Soho China, builder of Zaha Hadid’s curves, is in talks with Blackstone in US$4 billion privatisation deal
- The developer, founded in 1995 by a husband-and-wife team, is in exclusive talks with Blackstone in a US$4 billion deal, Reuters reported, citing people with direct knowledge of the matter
- The US private equity group will pay HK$6 per share, almost double Soho China’s average price of HK$3.03 in January, to take the company private, according to the report
Soho China Limited, whose curvilinear office buildings gave Beijing’s chessboard cityscape its futuristic skyline, is being taken private in one of the country’s largest privatisation deals.

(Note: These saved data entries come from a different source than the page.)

A machine-learned model estimated all of the following values to approximate the stated functional; they are not calculations or measurements. Some random noise has been added.

The binding energy for neutral defects (positive means attraction) obtained with estimated HSE06 for Mg on Ga's site next to interstitial Pd in zinc-blende GaAs (F-43m) is about 1.9 eV.
If you need the pairing energy (positive means attraction) for neutral pair from neutral constituents for a complex of the Al interstitial and the F interstitial in cubic BAs, estimated HSE06 gives 1.85 eV.
For the Al_Mo substitutional defect and an empty Se lattice site side by side in single-layer MoSe2, the pairing energy (isolated neutral defects minus neutral pair, positive if bound) expected from estimated HSE06 is 2.0 eV.
Entry for a pair made of a vanadium-for-Si substitution and a missing Si atom in β-Si3N4: estimated HSE06 binding energy of the complex (energy cost of separating the pair) for neutral defects = 4.9 eV.
Turning to the Ruᵢ-Taᵢ complex in A-La₂O₃, the estimated HSE06 binding energy for neutral pair from neutral constituents (positive if bound) amounts to 1.3 eV.
Evaluating the binding energy of the complex (neutral pair from neutral constituents, positive means attraction) for a complex of a Sr atom occupying an In lattice site and a Te atom occupying an O lattice site in bixbyite indium sesquioxide with estimated HSE06 gives 1.31 eV.
The entry for single-layer WS2 containing tin at a site normally held by W and a single lithium adatom as nearest neighbours records the estimated HSE06 association energy (energy released on pairing, with all species neutral) as 1.9 eV.
The short answer is that the estimated HSE06 binding energy (positive if they attract) (between neutral defects) for sulfur in an interstitial position next to hafnium in an interstitial position in tetragonal SnO is 0.5 eV.
Our estimated HSE06 estimate of the Eb (positive if bound) for neutral pair from neutral constituents for a Nb_i-Bi_N pair in AlN is 1.6 eV.
Estimated HSE06 | the (C_{P}–Na_{Ga}) defect complex in gallium monophosphide (GaP) | binding energy (positive if they attract) (between neutral defects) | about 0.14 eV
Turning to the Sb_Si–Oᵢ center in alpha-quartz silica, the estimated HSE06 binding energy (positive if they attract) (between neutral defects) amounts to 4.7 eV.
For Se on O's site next to interstitial Mo in rhombohedral LaAlO3 (R-3c), we find the estimated HSE06 Eb for neutral pair from neutral constituents (energy released on pairing) to be 0.46 eV.
The estimated HSE06 number for the pairing energy (neutral pair from neutral constituents, positive if bound) of a complex of a manganese interstitial defect and a lithium interstitial defect in IGZO (InGaZnO4) (P2/m, monoclinic, ordered alloy structure) is 0.43 eV.
Based on estimated HSE06, the complex binding energy for neutral pair from neutral constituents (positive if bound) for Cl on O's site next to Ge on Sn's site in rutile SnO2 (P42/mnm) is estimated at 1.2 eV.
If you need the pairing energy (neutral defects, isolated defects minus complex) for a vacancy of O next to Cd on Hf's site in monoclinic HfO2 (P21/c), estimated HSE06 gives 6.1 eV.
Q: What is the estimated HSE06 association energy (neutral pair from neutral constituents, energy released on pairing) for an O monovacancy complexed with an interstitial W atom in tetragonal strontium titanium trioxide? A: 1.14 eV.

Machine-learning estimates, not calculations

compound	space group	system	functional	remark	result
carbon (C)	Fd-3m	silicon-chromium pair ($\mathrm{Si_{C}}$–$\mathrm{Cr_{i}}$)	ML-estimated HSE06 hybrid DFT	shallow levels aren't counted	(2+/+) level relative to the valence band maximum 1.78 eV
monoclinic HfO2	P21/c	vacancy of O next to interstitial Li	surrogate HSE06 hybrid DFT	shallow levels aren't counted	(3+/+) level relative to the valence band maximum 3.4 eV
diamond cubic silicon	-	sulfur-beryllium pair ($\mathrm{S_{Si}}$–$\mathrm{Be_{i}}$)	ML-predicted HSE06 hybrid DFT	shallow levels aren't counted	(2+/+) level relative to the valence band maximum 0.45 eV
quartz (silicon dioxide)	P3$_2$21	magnesium-vacancy pair ($\mathrm{Mg_{Si}}$–$\mathrm{V_{Si}}$)	ML-estimated HSE06 hybrid DFT	shallow levels aren't counted	(2−/4−) level relative to the valence band maximum 5.88 eV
Machine-learning estimates, not calculations

Formula; Theory; Separation work [J/m2]
Cmcm AgCuS(010) on P-4m2 AlGaAs2(001) [zincblende (100)]; estimated r²SCAN+rVV10; 1.1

“The potential privatisation by Blackstone may come as a positive surprise to shareholders who have anticipated its asset disposal, as the potential privatisation offer price implies 0.8 times of price-to-book ratio in 2019,” said CGS-CIMB Securities’ property analyst Raymond Cheng, adding that the deal suggests Soho China’s assets would be better valued in private hands.
The developer, who commissioned the late Iraqi-British architect Zaha Hadid to design several of its office buildings in Beijing and Shanghai, put 20,000 square metres (215,278 square feet) of space on the market for 7.8 billion yuan (US$1.12 billion) last June.